When Hawaii was a fledgling state, public access to Waikiki beach was basically being walled off by hotels. Chief Justice William S. Richardson penned a Hawaii Supreme Court decision holding that public beaches, by necessity, include the public’s right to access. The hotels had to allow the public to pass through their lobbies to get to the beach.

Richardson’s seminal decision reached back to native Hawaiian custom and tradition. He embedded in Hawaii law the principal of protecting and perpetuating the public’s right to access public lands and ocean and prohibiting the private commercialization of these areas.

When I was chair of the state Department of Land and Natural Resources, the most common complaint I heard was about private businesses commercializing public lands. We changed the permitting process to prohibit commercial businesses from setting up shop on beaches.

Kailua Beach Mokapu. 26 april 2016.

Access to Hawaii beaches is a protected public right, thanks to a state Supreme Court decision written decades ago by Chief Justice William S. Richardson.

Cory Lum/Civil Beat

We were sued by several beach wedding operators who argued that the freedom of religion meant they could set up ceremonies with altars and pews on public beaches. Judge Sam King ruled that the State of Hawaii has a compelling interest in keeping public beaches open and free of commercialization, and the restrictions were upheld.

Today, the threat of commercializing beaches is coming from Airbnb. Dozens of “hosts” are offering overnight stays at public beaches and campsites. In some cases they direct the camper to use nearby public restrooms and showers. In other cases they offer a tarp, a secluded beach without a restroom, and direct users to “go old school.”

Any backpacker traveling through Hawaii can become an Airbnb “host” just by using a smartphone. Take a few pictures, type in a bit of text and, voila! You’re in business and can fund your Hawaii vacation by renting out a couple sleeping bags at “a location that is not exactly the same for every booking.”

Airbnb is asking the Legislature to pass House Bill 1850. Reportedly, the bill was written by Airbnb and clearly favors the company’s business model. It exempts them from tax laws that apply to our local property managers and allows them to hide illegal operators, like these hosts offering beach camping.

Dozens of “hosts” are offering overnight stays at public beaches and campsites. In some cases they offer a tarp, a secluded beach without a restroom, and direct users to “go old school.”

The Senate passed an amendment requiring Airbnb to pre-screen hosts to prevent posting of beach camping and the like. The company can easily do so by adding a simple algorithm to their program that would flag and route camping sites to pre-screening.

The company response: “Airbnb is an open platform, meaning we do not pre-screen or control the listings posted by hosts…”

This attitude is astounding, given that Airbnb has now surpassed Marriott International in value and, I believe, number of units. According to the Wall Street Journal, Airbnb is estimated at a value of $25 billion, with annual revenues of $900 million. Requiring the company to meet a bare minimum level of corporate responsibility is not too much to expect.

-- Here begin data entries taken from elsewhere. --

B 7.501 12.988 9.343
N -7.499 14.43 9.339
N -5 14.429 9.298
N -2.5 14.428 9.263
N 2.5 14.428 9.263
N 5 14.429 9.298
N 7.499 14.43 9.339
B -8.749 15.15 9.344
B -6.25 15.151 9.313
B -3.75 15.152 9.283
B -1.25 15.152 9.263
B 1.25 15.152 9.262
B 3.75 15.152 9.282
B 6.25 15.151 9.313
B 8.749 15.15 9.344
N -8.749 16.595 9.311
N -6.25 16.595 9.297
N -3.75 16.594 9.283
N -1.25 16.594 9.274
N 1.25 16.594 9.274
N 3.75 16.594 9.284
N 6.25 16.595 9.298
N 8.749 16.595 9.311
N 11.248 16.595 9.321
N 13.747 16.594 9.324
N 16.246 16.594 9.324
N 18.745 16.595 9.32
B -7.499 17.314 9.286
B -5 17.316 9.282
B -2.5 17.316 9.278
B 0 17.316 9.276
B 2.5 17.316 9.278
B 5 17.316 9.282
B 7.499 17.314 9.287
B 9.998 17.311 9.29
B 12.497 17.309 9.29
B 14.997 17.308 9.289
B 17.496 17.309 9.29
B 19.995 17.311 9.289
N -5.001 18.76 9.262
N -2.501 18.76 9.274
N 0 18.76 9.278
N 2.501 18.76 9.274
N 5.001 18.76 9.263
B -3.749 19.481 9.261
B -1.25 19.481 9.276
B 1.25 19.481 9.276
B 3.749 19.481 9.262
N -1.251 20.925 9.274
N 1.251 20.925 9.275
B -2.499 21.646 9.262
B 0 21.646 9.278
B 2.499 21.646 9.263
N -2.501 23.09 9.262
N 0 23.09 9.285
N 2.501 23.09 9.264
B -1.249 23.811 9.283
B 1.249 23.811 9.284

Realizing that their sweetheart legislation is in jeopardy, Airbnb is now rapidly removing beach camping from its website. Although they have informed us that these offerings don’t meet their company standards, they refuse to pre-screen listings. They ask us to trust them to remove such postings in the future – after we pass their special legislation.

After reading the experiences in other jurisdictions, where illegal postings regularly resurface on Airbnb, I don’t trust them. I also don’t trust the traveling entrepreneur to abide by vague company standards that are not enforceable. We’ve already seen removed hosts popping back up in Hawaii under different names.

Airbnb is framing HB 1850 as necessary for the state to collect taxes on vacation rentals. That is untrue. We passed a law last year that allows the Tax Department to easily cite and fine people advertising vacation rentals online without posting a tax identification number. We can start collecting taxes today, without HB 1850.

If Airbnb is solely motivated by being a good member of the community, they can already collect and remit taxes for all their listings today, without HB 1850.

Chief Justice Richardson gave all Hawaii residents and visitors an extremely valuable gift. He legally protected our unique custom and tradition that public lands belong to everyone, and that no one has the right to turn them to personal profit.

Legislators have an obligation to safeguard and perpetuate that gift for today’s and future generations. We should not sell out or weaken that public right simply because a powerful company is seeking a competitive advantage over local property managers.